The reality is though that many of us at SU have been writing and speaking about the travesty of rape and the broader phenomenon of violence against women that the American political scientist and feminist scholar Carole Sheffield calls "sexual terrorism." Rape is the pinnacle of a larger scourge of violence against women that includes domestic violence and (sexual) harassment that through the reality and threat of violence terrorizes women, utilizing fear to control, dominate and keep them in their place.
For me the broader question we have to ask ourselves then is why, if so many of us have been saying this is a problem, that nothing has changed? Why is it that whenever my colleagues or I teach or lecture on this subject that some student always asks that we should remember that men also are raped? Yes, according to statistics 10% of all rape victims are men. And rape in all instances is inexcusable. But why is it so difficult to focus on the plight of the thousands of women who are raped daily (according to estimates every 17 seconds in South Africa!)? Women whose bodies are not only violated but who also experience the very core of their very being destroyed.
And why is it that the next question often pertains to the fact that we should not forget that women also are rapists? Yes, every now and again one hears of a woman or two who force men into having sex. But this is less than 1% of all instances of rape. Together with the other classic divergence tactic of "blaming the victim" (she shouldn't have been out that late; she shouldn't have worn what she did), these arguments in some way take the focus away from the fact that men rape because they can. Because deep down some men really do not regard women as their equals. Because too many men from all walks of life secretly harbour the deep-seated myth of male entitlement. Beliefs that often are brought to the fore in the presence of alcohol.
So how do we go about ending a rape culture? This should actually start long before students arrive here at the University. It should already start at home where boys are taught the importance of empathy; to respect others, and that all people are truly equal. It should start in schools where boys are taught that rape is no joke and that "No" means "No!" Not try harder. What is crucial in both in the family setting as well as in schools is the importance of fostering other forms of masculinity that are not associated with violence and coercion.
My own work as a biblical scholar has been dedicated to the role of narratives both ancient and modern that narrativize the trauma of rape in helping men and women to recognize the existence of a rape culture. I propose that biblical narratives such as the story of the rape of Tamar by her half-brother Amnon (2 Samuel 13) or the attempted rape of Susannah by two esteemed elders in her community that forms part of the Apocryphal addition to the book of Daniel have the power to draw readers in and do two things: firstly, these narratives offer fertile space to help both victims of rape and sexual assault, as well as women and men who stand in solidarity with those who have been violated, to overcome the barriers of silence, secrecy and denial, so naming the violence of rape which is deeply systemic in nature. And secondly, these narratives that also show the courageous responses of victims of sexual violence who resist in whatever way they can encourage women and men everywhere to do whatever they can to refuse to accept the current rape culture as "normal."

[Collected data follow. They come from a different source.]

Crystal, Space group, Case, Method, Remark, Result
monoclinic HfO2, P21/c, "N_i defect, charge 0, spin 1/2, about C1 symmetry, nucleus: O with 3 Hf at 2.04 to 2.16 Å, 2.5 Å from the atom with the most spin", DFT-HSE06, -, ¹⁷O principal hyperfine coupling constant (smallest in magnitude) -5.90 MHz; intermediate-magnitude principal value of the ¹⁷O hyperfine tensor -6.15 MHz; principal component of A(¹⁷O) with the largest absolute value -33.1 MHz; core-polarization contribution to the ¹⁷O isotropic hyperfine coupling constant 7.34 MHz
the gas-phase reaction Hf(OiPr)4 → Hf(OH)(OiPr)3 + propene, -, -, ωB97M-V//PBE0-D3(BJ), not checked against measurements, "reaction enthalpy change, ΔH_rxn (298 K) 66.9 kJ mol⁻¹; ΔrG (298 K, 1 bar) 9 kJ mol⁻¹; ΔrG (500 K, 1 bar) -32 kJ mol⁻¹; ΔrG (700 K, 1 bar) -74 kJ mol⁻¹"
gaseous ZnEt(OiPr), -, name: ethyl(isopropoxo)zinc, ωB97M-V without VV10//ωB97X-D3(BJ), not checked against measurements, mean electronic polarisability at zero frequency 13.8 Å³
CsCl-type YAl, -, structure optimized with r2SCAN, DFT-r2SCAN, -, areal ballistic conductance for transport normal to the (001) plane 0.322 ×10¹⁵ S/m²; areal ballistic conductance for transport normal to the (110) plane 0.330 ×10¹⁵ S/m²; areal ballistic conductance for transport normal to the (111) plane 0.327 ×10¹⁵ S/m²
a 4-atom W cluster on α-cristobalite SiO2(101) with 4.9 single silanols per nm², -, "lowest form found, unreacted with the surface", r²SCAN+rVV10, this method missed its lab check; may include a change of the surface itself; rests on an intact structure that is metastable against reacting with the surface, "island binding energy per atom with respect to well-separated adatoms (> 0 if bound) 3.72 eV; binding energy of one atom to the rest of the adsorbed cluster, relative to an isolated adatom (positive if bound) 5.68 eV; excess energy per atom relative to the bulk metal 4.39 eV; cluster binding energy per atom with respect to atoms in vacuum (> 0 if bound) 3.96 eV; E_2 + E_2 − EN (adsorbed clusters, N the total number of atoms) 5.67 eV"
β-Si3N4, P63/m, "Sn on Si's site, charge -1, spin 1/2, about Cs symmetry, nucleus: Si with 4 N at 1.71 to 1.73 Å, 5.88 Å from the atom with the most spin, mean of 2 alike", DFT-HSE06, this charge is never the stable one, integrated spin magnetization in the atom's Voronoi volume 0.002 electrons; atomic s spin population ρs (PAW sphere) 0.001 electrons; Np↑ − Np↓ in the atom's PAW sphere 0.001 electrons
Zr at the Σ17 (530)[001] STGB in bcc Mo, -, "X_Mo substitutional at the GB, distance to GB plane 2.6 Å, one X atom per 0.87 nm²", DFT-r2SCAN, this method missed its lab check, segregation energy from substitutional solution in bulk molybdenum (negative when the solute is bound) 0.17 eV
sublimation 1/3 Al3(C4H9O)3Cl6(s) → AlC4Cl2H9O(g) (C4H9O has SMILES CCCC[O-]), -, "P-1 molecular crystal, primitive cell of 4 formula units, disorder represented by an ordered model", r²SCAN+rVV10//rev-vdW-DF2, the same calculation in rev-vdW-DF2 missed its lab check on differences between like compounds, "ΔE_sub (static, no vibrations) 230.2 kJ mol⁻¹; enthalpy of sublimation at 298 K, estimated as the static sublimation energy minus 2RT 225.2 kJ mol⁻¹"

Attempts like the recent midnight vigil at SU's Harmonie Women's Residence, which included fire alarms going off at 2 am as a sign that we will no longer be quiet about violence against women in our community; Taking Back the Night campaigns on campuses across the United States; the Thursdays in Black initiative in which everyone is encouraged to where black on Thursdays as a reminder of the reality of violence against women are all creative ways of reclaiming our agency and in some small way help end a rape culture.
These and other similar initiatives are rooted in the "crazy" belief that we can live in a world where there is no violence against women. In an essay in the book Transforming a Rape Culture (2005) Andrea Dworkin's bold act of imagining a 24 hour day in which no single woman is raped reminds us why we continue to write, teach, speak, and march to end the rape culture in our community, our country and rest of the world. She writes:
And on that day, that day of truce, that day when not one woman is raped, we will begin the real practice of equality, because we can't begin it before that day. Before that day it means nothing because it is nothing: it is not real; it is not true. But on that day it becomes real. And then, instead of rape we will for the first time in our lives—both men and women—begin to experience freedom.
*Prof Juliana Claassens is Professor of Old Testament in the Department of Old and New Testament in the Faculty of Theology at Stellenbosch University. She is the author of the book, Claiming Her Dignity: Female Resistance in the Old Testament (2016).